ERIC Number: ED213002
Record Type: RIE
Publication Date: 1982-Feb-12
Reference Count: 0
Oral Reading Intonation and Reading Comprehension.
A study investigated whether fluency in oral reading, as indicated by proper intonation, could be used as a measure of college students' reading comprehension. The study was designed to look at the three features of intonation--pitch, stress, and juncture--separately and in combination to determine whether any one or a combination of all the features could be used to assess reading comprehension. The subjects were 54 black West Indian college students whose first language was English. These students read orally two reading passages into a cassette tape player. The tapes of these readings were analyzed for characteristics of intonation. Two weeks after the oral readings, the subjects completed two cloze tests based on the two reading passages. The seven null hypotheses that were investigated in this study yielded consistent evidence that the three features of intonation (pitch, stress, and juncture) were not related to reading comprehension, when viewed either separately or in combination with one another.
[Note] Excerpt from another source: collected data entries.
First-principles data

At the r2SCAN level, ZnSiO3 (Pnma, #62) shows a formation energy from the elements of -2.29 eV/atom. As measured, ZnSiO3 (phase not stated) has a formation enthalpy of -294.6 kcal/mol (298 K). At the LDA level, Fr2AsOF5 (I4mm, #107) (remark: doubtful: it includes the strain energy of another functional's geometry) shows a formation energy from the elements of -2.53 eV/atom. According to rev-vdW-DF2, an ultrathin sheet of Sn2PtS6 (C2/m, #12) (layer count 1) has a formation energy from the elements of -0.45 eV/atom. According to optB88-vdW, MoPt3 (P63/mmc) (remark: doubtful: it includes the strain energy of another functional's geometry) has a formation energy from the elements of -0.24 eV/atom.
Simulation summary

Q: What does an independent-particle absorption spectrum (r2SCAN+rVV10, shifted to HSE06's gap) give for AgScP2S6 (P-31c, no. 163)?
A: The IPA birefringence Δn(0) in the static limit is 0.270, the spread of the absorption onset energy E_onset between polarisations is 0.01 eV, the index of refraction n(λ → ∞) at the independent-particle level is 2.49, the electronic contribution to the relative permittivity at the independent-particle level is 6.21 and the theoretical energy of the absorption threshold above the fundamental gap is 0.04 eV.

Task: estimate the r2SCAN with independent particles and HSE06's gap, at long wavelengths result for ZnSnO2 (P2_1/c, no. 14).
Answer: IPA birefringence Δn(0) in the static limit 0.043 and index of refraction n(λ → ∞) at the independent-particle level 2.11

Q: What does r2SCAN with independent particles and G0W0's gap, at long wavelengths give for Mg6NbO8 (Cmmm, no. 65)?
A: The IPA birefringence Δn(0) in the static limit is 0.225 and the index of refraction n(λ → ∞) at the independent-particle level is 1.84.

Q: What does an independent-particle absorption spectrum (r2SCAN+rVV10, shifted to HSE06's gap) give for CsSbP2S6 (P3, no. 143)?
A: The IPA birefringence Δn(0) in the static limit is 0.253, the spread of the absorption onset energy E_onset between polarisations is 0.00 eV, the index of refraction n(λ → ∞) at the independent-particle level is 2.36, the electronic contribution to the relative permittivity at the independent-particle level is 5.55 and the theoretical energy of the absorption threshold above the fundamental gap is 0.45 eV.

Q: What does r2SCAN+rVV10 with independent particles and HSE06's gap, at long wavelengths give for InS (R-3m, no. 166)?
A: The IPA birefringence Δn(0) in the static limit is 0.152 and the index of refraction n(λ → ∞) at the independent-particle level is 2.55.

Task: estimate the r2SCAN with independent particles and HSE06's gap, at long wavelengths result for CaZr2O5 (P2_1/c, no. 14).
Answer: IPA birefringence Δn(0) in the static limit 0.031 and index of refraction n(λ → ∞) at the independent-particle level 2.11

Task: estimate the r2SCAN+U with independent particles and r2SCAN+U's gap, at long wavelengths result for MnTcO3 (Pnma, no. 62).
Answer: IPA birefringence Δn(0) in the static limit 0.360 and index of refraction n(λ → ∞) at the independent-particle level 2.88

Q: What does r2SCAN+U+rVV10 with independent particles and r2SCAN+U+rVV10's gap, at long wavelengths give for LuCuO3 (Pnma)?
A: The IPA birefringence Δn(0) in the static limit is 0.193 and the index of refraction n(λ → ∞) at the independent-particle level is 3.32.

Q: What does r2SCAN with independent particles and HSE06's gap, at long wavelengths give for AgUS3 (R-3, no. 148)?
A: The IPA birefringence Δn(0) in the static limit is 0.170 and the index of refraction n(λ → ∞) at the independent-particle level is 2.86.

In the lab, BAs (F-43m) shows a refractive index of 3.29 (zincblende, 298 K).
Task: estimate the an independent-particle absorption spectrum (r2SCAN, shifted to HSE06's gap) result for cubic BAs.
Answer: IPA birefringence Δn(0) in the static limit 0.000, spread of the absorption onset energy E_onset between polarisations 0.00 eV, index of refraction n(λ → ∞) at the independent-particle level 2.90, electronic contribution to the relative permittivity at the independent-particle level 8.40 and theoretical energy of the absorption threshold above the fundamental gap 2.36 eV

Q: What does r2SCAN+U with independent particles and r2SCAN+U's gap, at long wavelengths give for BaCuO2 (P3121)?
A: The IPA birefringence Δn(0) in the static limit is 0.194 and the index of refraction n(λ → ∞) at the independent-particle level is 2.49.

Experiment gives TiO2 (phase not stated) a refractive index of 2.7 (at 632 nm, 298 K). Experiment gives TiO2 (rutile, P42/mnm) a size of the birefringence of 0.287 (mean value).
Q: What does r2SCAN with independent particles and HSE06's gap, at long wavelengths give for TiO2 (Pbcn, no. 60)?
A: The IPA birefringence Δn(0) in the static limit is 0.094 and the index of refraction n(λ → ∞) at the independent-particle level is 2.43.

Task: estimate the r2SCAN+rVV10 with independent particles and HSE06's gap, at long wavelengths result for Na3Cu3SeS2 (Pmmn, no. 59).
Answer: IPA birefringence Δn(0) in the static limit 0.027 and index of refraction n(λ → ∞) at the independent-particle level 2.47

Task: estimate the an independent-particle absorption spectrum (r2SCAN, shifted to HSE06's gap) result for La3RhO7 (Cmcm, no. 63).
Answer: IPA birefringence Δn(0) in the static limit 0.127, spread of the absorption onset energy E_onset between polarisations 0.03 eV, index of refraction n(λ → ∞) at the independent-particle level 2.67, electronic contribution to the relative permittivity at the independent-particle level 7.15, photovoltaic efficiency limit for an absorber thickness of 50 nm 14.6 % and theoretical energy of the absorption threshold above the fundamental gap 0.26 eV

Task: estimate the r2SCAN with independent particles and HSE06's gap, at long wavelengths result for Li6Zn2In4Ga8Se12S5 (P-3m1, no. 164).
Answer: IPA birefringence Δn(0) in the static limit 0.023 and index of refraction n(λ → ∞) at the independent-particle level 2.57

The results clearly and consistently indicated that measures other than the use of proper intonation must be used to assess reading comprehension. (Appendixes contain materials used during the research, including a word recognition test, the two reading passages, a key to intonation of the passages, and the cloze tests for the passages.) (RL)
Publication Type: Reports - Research; Speeches/Meeting Papers
Education Level: N/A
Authoring Institution: N/A
Identifiers: Virgin Islands
Note: Paper presented at the Annual Meeting of the Southwest Educational Research Association (5th, Austin, TX, February 11-13, 1982).